AD 2026 No. 32 – Was the scope of the notice sufficiently clear?
A trade union gave notice to an employers’ organisation of a solidarity action in the form of a blockade against all waste handling associated with a company, at eleven specified addresses where the company carried out its operations. The dispute centred on whether the scope of the industrial action was unclear and whether the trade union had therefore breached Section 45 of the Co-determination Act. The court found that the notice was not unclear with regard to the scope of the industrial action announced, and the claim was dismissed.
AD 2026 No. 39 – Discrimination/accessibility – objective grounds in cases of incapacity for work
The Labour Court found that the Prison and Probation Service had objective grounds for terminating a prison officer who, due to a disability, lacked the capacity to work in their role.
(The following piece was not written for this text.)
eV, or 27% of the largest energy near the fault, so the reference is that uncertain.", "r2SCAN": 0.591, "PBEsol": 0.541, "RPBE": 0.553}], "agreement": {"margin": 0.01, "all methods": {"on_each_member's_sign": {"agree": 35, "disagree": 1, "too_close_to_tell": 3}, "on_each_pair's_order": {"agree": 696, "disagree": 11, "too_close_to_tell": 34}}, "PBEsol against r2SCAN": {"on_each_member's_sign": {"agree": 35, "disagree": 1, "too_close_to_tell": 3}, "on_each_pair's_order": {"agree": 701, "disagree": 11, "too_close_to_tell": 29}, "mean_difference": -0.0232, "mean_absolute_difference_as_percent_of_the_mean_size": 13.5, "mean_absolute_difference_in_changes_between_members_as_percent_of_their_mean_size": 15.5}, "RPBE against r2SCAN": {"on_each_member's_sign": {"agree": 36, "disagree": 0, "too_close_to_tell": 3}, "on_each_pair's_order": {"agree": 705, "disagree": 6, "too_close_to_tell": 30}, "mean_difference": -0.00987, "mean_absolute_difference_as_percent_of_the_mean_size": 8.8, "mean_absolute_difference_in_changes_between_members_as_percent_of_their_mean_size": 10.7}}}, {"quantity": "the segregation energy on the next site, 2.1 Å from the fault's middle, in eV", "methods_and_checks": [{"for": ["a vacancy of Ru"], "about": "Each energy is against a site far from the fault, and is negative where the fault binds the guest. r²SCAN relaxed a member in the DFT code, with plane waves and PAW, and any other functional is a single point on that structure, scaled to its own volume but for HSE06 and TASK. These segregation energies haven't been checked against measurements."}, {"for": ["Li on a site of Ru", "Be on a site of Ru", "Mg on a site of Ru", "Al on a site of Ru", "Si on a site of Ru", "P on a site of Ru", "Ca on a site of Ru", "Sc on a site of Ru", "Ti on a site of Ru", "V on a site of Ru", "Cr on a site of Ru", "Mn on a site of Ru", "Co on a site of Ru", "Ni on a site of Ru", "Cu on a site of Ru", "Zn on a site of Ru", "Ga on a site of Ru", "Ge on a site of Ru", "As on a site of Ru", "Se on a site of Ru", "Y on a site of Ru", "Zr on a site of Ru", "Nb on a site of Ru", "Mo on a site of Ru", "Rh on a site of Ru", "Pd on a site of Ru", "Ag on a site of Ru", "In on a site of Ru", "Sn on a site of Ru", "Sb on a site of Ru", "Te on a site of Ru", "Hf on a site of Ru", "Ta on a site of Ru", "W on a site of Ru", "Re on a site of Ru", "Os on a site of Ru", "Pt on a site of Ru", "Pb on a site of Ru"], "about": "Each energy is against a site far from the fault, and is negative where the fault binds the guest. r²SCAN relaxed a member in the DFT code, with plane waves and PAW, and any other functional is a single point on that structure, scaled to its own volume but for HSE06 and TASK. No segregation energy has been checked directly. The changes that they imply in an intrinsic fault's energy missed their check against four measured alloys of Cu and Ag, with 5 to 10% of solute: all fell, as measured, but the median error was 75% (8 mJ/m²), and the three of Cu fell too far."}], "members": [{"member": "a vacancy of Ru", "note": "The two farthest sites differ by 0.033 eV, or 23% of the largest energy near the fault, so the reference is that uncertain.", "r2SCAN": -0.032, "PBEsol": -0.034, "RPBE": -0.022}, {"member": "Li on a site of Ru", "note": "The two farthest sites differ by 0.063 eV, or 48% of the largest energy near the fault, so the reference is that uncertain.", "r2SCAN": 0.05, "PBEsol": 0.046, "RPBE": 0.054}, {"member": "Be on a site of Ru", "note": "The two farthest sites differ by 0.057 eV, or 76% of the largest energy near the fault, so the reference is that uncertain.", "r2SCAN": 0.07, "PBEsol": 0.067, "RPBE": 0.065}, {"member": "Mg on a site of Ru", "note": "The two farthest sites differ by 0.094 eV, or 57% of the largest energy near the fault, so the reference is that uncertain.", "r2SCAN": 0.151, "PBEsol": 0.143, "RPBE": 0.149}, {"member": "Al on a site of Ru", "note": "The two farthest sites differ by 0.088 eV, or 60% of the largest energy near the fault, so the reference is that uncertain.", "r2SCAN": 0.146, "PBEsol": 0.142, "RPBE": 0.139}, {"member": "Si on a site of Ru", "note": "The two farthest sites differ by 0.089 eV, or 54% of the largest energy near the fault, so the reference is that uncertain.", "r2SCAN": 0.164, "PBEsol": 0.158, "RPBE": 0.153}, {"member": "P on a site of Ru", "note": "The two farthest sites differ by 0.115 eV, or 54% of the largest energy near the fault, so the reference is that uncertain.", "r2SCAN": 0.213, "PBEsol": 0.192, "RPBE": 0.192}, {"member": "Ca on a site of Ru", "note": "The two farthest sites differ by 0.079 eV, or 16% of the largest energy near the fault, so the reference is that uncertain.", "r2SCAN": 0.245, "PBEsol": 0.194, "RPBE": 0.233}, {"member": "Sc on a site of Ru", "note": "The two farthest sites differ by 0.041 eV, or 19% of the largest energy near the fault, so the reference is that uncertain.", "r2SCAN": 0.09, "PBEsol": 0.069, "RPBE": 0.089}, {"member": "Ti on a site of Ru", "r2SCAN": -0.022, "PBEsol": -0.026, "RPBE": -0.016}, {"member": "V on a site of Ru", "note": "The two farthest sites differ by 0.038 eV, or 33% of the largest energy near the fault, so the reference is that uncertain.", "r2SCAN": -0.073, "PBEsol": -0.072, "RPBE": -0.064}, {"member": "Cr on a site of Ru", "note": "The two farthest sites differ by 0.018 eV, or 41% of the largest energy near the fault, so the reference is that uncertain. In PBEsol the largest moments at the main sites are 0.46, 0, 0 and 0.7 μB, unlike r²SCAN's, so its energies are of another magnetic state. In RPBE the largest moments at the main sites are 1.52, 0, 1.1 and 1.62 μB, unlike r²SCAN's, so its energies are of another magnetic state.", "r2SCAN": -0.021, "PBEsol": -0.106, "RPBE": -0.058}, {"member": "Mn on a site of Ru", "note": "In PBEsol the largest moments at the main sites are 2.32, 1.93, 2.11 and 2.42 μB, unlike r²SCAN's, so its energies are of another magnetic state.", "r2SCAN": 0.031, "PBEsol": -0.028, "RPBE": 0.008}, {"member": "Co on a site of Ru", "note": "In PBEsol the largest moments at the main sites are 0, 0, 0 and 0 μB, unlike r²SCAN's, so its energies are of another magnetic state. In RPBE 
of the bonds alone": 29.7}, "other_conductivities_W_per_m_K": {"across c, at 300 K": {"pure": 36.8, "with_defects": 23.0}, "along c, at 300 K": {"pure": 38.5, "with_defects": 24.0}, "at 200 K": {"pure": 72.5, "with_defects": 33.6}, "at 400 K": {"pure": 25.6, "with_defects": 18.2}, "at 600 K": {"pure": 16.2, "with_defects": 13.0}, "with boundaries that limit free paths to 20 nm, at 300 K": {"pure": 12.9, "with_defects": 10.1}, "with boundaries that limit free paths to 100 nm, at 300 K": {"pure": 21.7, "with_defects": 14.8}, "with boundaries that limit free paths to 1000 nm, at 300 K": {"pure": 31.8, "with_defects": 19.7}}, "below_which_half_of_the_heat_is_carried_by_relaxation_times_at_300_K": {"frequency_THz": {"pure": 5.1, "with_defects": 5.4}, "free_path_nm": {"pure": 51, "with_defects": 26}}, "mean_scattering_rates_of_phonons_at_300_K_per_ns": {"2 THz": {"by_the_defects": 11, "by_their_mass_alone": 6.6, "by_their_bonds_alone": 0.82, "in_the_pure_crystal": 40}, "3 THz": {"by_the_defects": 510, "by_their_mass_alone": 150, "by_their_bonds_alone": 4.4, "in_the_pure_crystal": 84}, "4 THz": {"by_the_defects": 210, "by_their_mass_alone": 480, "by_their_bonds_alone": 16, "in_the_pure_crystal": 140}, "6 THz": {"by_the_defects": 130, "by_their_mass_alone": 75, "by_their_bonds_alone": 170, "in_the_pure_crystal": 280}, "8 THz": {"by_the_defects": 160, "by_their_mass_alone": 67, "by_their_bonds_alone": 180, "in_the_pure_crystal": 380}, "12 THz": {"by_the_defects": 220, "by_their_mass_alone": 42, "by_their_bonds_alone": 200, "in_the_pure_crystal": 380}}}, "resonance": {"frequency_THz": 2.8}, "the_guest's_neighbours": [{"to": "3 O", "distance_Å": 2.13, "stretching_constant_eV_per_Å2": 12.8}, {"to": "3 O", "distance_Å": 2.33, "stretching_constant_eV_per_Å2": 3.4}], "Al's_neighbours_in_the_pure_crystal": [{"to": "3 O", "distance_Å": 1.85, "stretching_constant_eV_per_Å2": 6.4}, {"to": "3 O", "distance_Å": 1.97, "stretching_constant_eV_per_Å2": 1.4}], "principal_stiffnesses_against_moving_that_atom_alone_eV_per_Å2": {"Bi": [18.2, 31.3, 31.3], "Al in the pure crystal": [19.9, 22.7, 22.7]}}, "PBEsol": {"mean_conductivity_at_300_K_W_per_m_K": {"pure": 36.5, "1e17 per cm³": 36.4, "1e18 per cm³": 36.0, "1e19 per cm³": 33.2, "1e20 per cm³": 23.0, "1e21 per cm³": 8.78}, "defects_per_cm3_that_lower_it_by": {"a tenth": 1.2e+19, "half": 2e+20}, "with_1e20_defects_per_cm3": {"fall_at_300_K_percent": 37, "added_thermal_resistivity_at_300_K_m_K_per_kW": 16, "conductivity_at_300_K_with_part_of_the_scattering_W_per_m_K": {"the change of mass alone": 25.5, "the change of the bonds alone": 29.2}, "other_conductivities_W_per_m_K": {"across c, at 300 K": {"pure": 36.2, "with_defects": 22.8}, "along c, at 300 K": {"pure": 37.0, "with_defects": 23.3}, "at 200 K": {"pure": 70.6, "with_defects": 33.3}, "at 400 K": {"pure": 25.0, "with_defects": 17.9}, "at 600 K": {"pure": 15.8, "with_defects": 12.7}, "with boundaries that limit free paths to 20 nm, at 300 K": {"pure": 12.7, "with_defects": 10.1}, "with boundaries that limit free paths to 100 nm, at 300 K": {"pure": 21.4, "with_defects": 14.7}, "with boundaries that limit free paths to 1000 nm, at 300 K": {"pure": 31.2, "with_defects": 19.5}}, "below_which_half_of_the_heat_is_carried_by_relaxation_times_at_300_K": {"frequency_THz": {"pure": 5.0, "with_defects": 5.4}, "free_path_nm": {"pure": 51, "with_defects": 25}}, "mean_scattering_rates_of_phonons_at_300_K_per_ns": {"2 THz": {"by_the_defects": 13, "by_their_mass_alone": 7.6, "by_their_bonds_alone": 0.77, "in_the_pure_crystal": 39}, "3 THz": {"by_the_defects": 500, "by_their_mass_alone": 190, "by_their_bonds_alone": 4.2, "in_the_pure_crystal": 84}, "4 THz": {"by_the_defects": 180, "by_their_mass_alone": 400, "by_their_bonds_alone": 16, "in_the_pure_crystal": 140}, "6 THz": {"by_the_defects": 120, "by_their_mass_alone": 69, "by_their_bonds_alone": 170, "in_the_pure_crystal": 280}, "8 THz": {"by_the_defects": 150, "by_their_mass_alone": 65, "by_their_bonds_alone": 160, "in_the_pure_crystal": 360}, "12 THz": {"by_the_defects": 210, "by_their_mass_alone": 39, "by_their_bonds_alone": 190, "in_the_pure_crystal": 380}}}, "resonance": {"frequency_THz": 2.8}, "the_guest's_neighbours": [{"to": "3 O", "distance_Å": 2.14, "stretching_constant_eV_per_Å2": 12.7}, {"to": "3 O", "distance_Å": 2.34, "stretching_constant_eV_per_Å2": 3.4}], "Al's_neighbours_in_the_pure_crystal": [{"to": "3 O", "distance_Å": 1.86, "stretching_constant_eV_per_Å2": 6.4}, {"to": "3 O", "distance_Å": 1.97, "stretching_constant_eV_per_Å2": 1.6}], "principal_stiffnesses_against_moving_that_atom_alone_eV_per_Å2": {"Bi": [16.9, 30.3, 30.3], "Al in the pure crystal": [19.0, 21.7, 21.7]}}}, "agreement": "At 300 K, 1e20 of these defects per cm³ lower the mean conductivity by 38% in r²SCAN, 37% in HSE06 and 37% in PBEsol. So the methods agree closely on the added resistivity, whose largest value is 1.03 times the smallest. Beside that of the Al that it replaces, the guest's mean stiffness is 24% higher in r²SCAN, 24% higher in HSE06 and 24% higher in PBEsol. In every method the change of mass alone scatters more than that of the bonds. In every method there is a resonance.", "structure": {"host": {"cell_in_Å": {"r²SCAN": {"a": 4.754, "c": 12.98}, "HSE06": {"a": 4.751, "c": 12.973}, "PBEsol": {"a": 4.773, "c": 13.008}}, "sites_in_r²SCAN": [["Al", "12c", 0.0, 0.0, 0.1482], ["O", "18e", 0.3063, 0.0, 0.25]], "starting_structure": "a measured one from the Crystallography Open Database"}, "the_guest's_place_in_r²SCAN_as_fractions_of_the_cell": [0.0, 0.0, 0.12], "nearby_atoms_in_r²SCAN_in_Å_from_the_guest_with_x_along_a_and_y_in_the_plane_of_a_and_b": [["Bi", 0.0, 0.0, 0.0], ["O", 1.14, 1.75, -0.5], ["O", -2.08, 0.11, -0.5], ["O", 0.94, -1.86, -0.5], ["O", 1.53, 0.06, 1.76], ["O", -0.82, 1.3, 1.76], ["O", -0.72, -1.36, 1.76], ["Al", -2.46, 1.39, 0.87], ["Al", 0.02, -2.83, 0.87],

The court considered that it was not reasonable to require the employer to offer the employee a full-time position and subsequently adapt it to part-time work. Consequently, the employee had not been subjected to discrimination on the grounds of lack of accessibility either.
NEWS FROM THE LEGISLATOR
Status of implementation of the Pay Transparency Directive
The Pay Transparency Directive was due to be transposed into Swedish law by 7 June 2026 at the latest. However, as we reported in our previous newsletter, the government announced earlier this spring that implementation of the directive would be postponed. The government had been pushing for a renegotiation of the directive, but on 22 May 2026, the European Commission announced that it did not intend to include the Pay Transparency Directive in any future omnibus package for regulatory simplification or in any so-called ‘stop-the-clock’ measure. In other words, renegotiation is not on the table. This means that the Swedish legislative process will now resume, but there is still uncertainty as to when a concrete legislative proposal will be presented. However, the fact that the directive has not been transposed into Swedish law does not mean that it is entirely without legal significance. In certain limited respects, the directive may have direct effect on public-sector employers. For private-sector employers, however, the directive will have no legal effect until it has been implemented.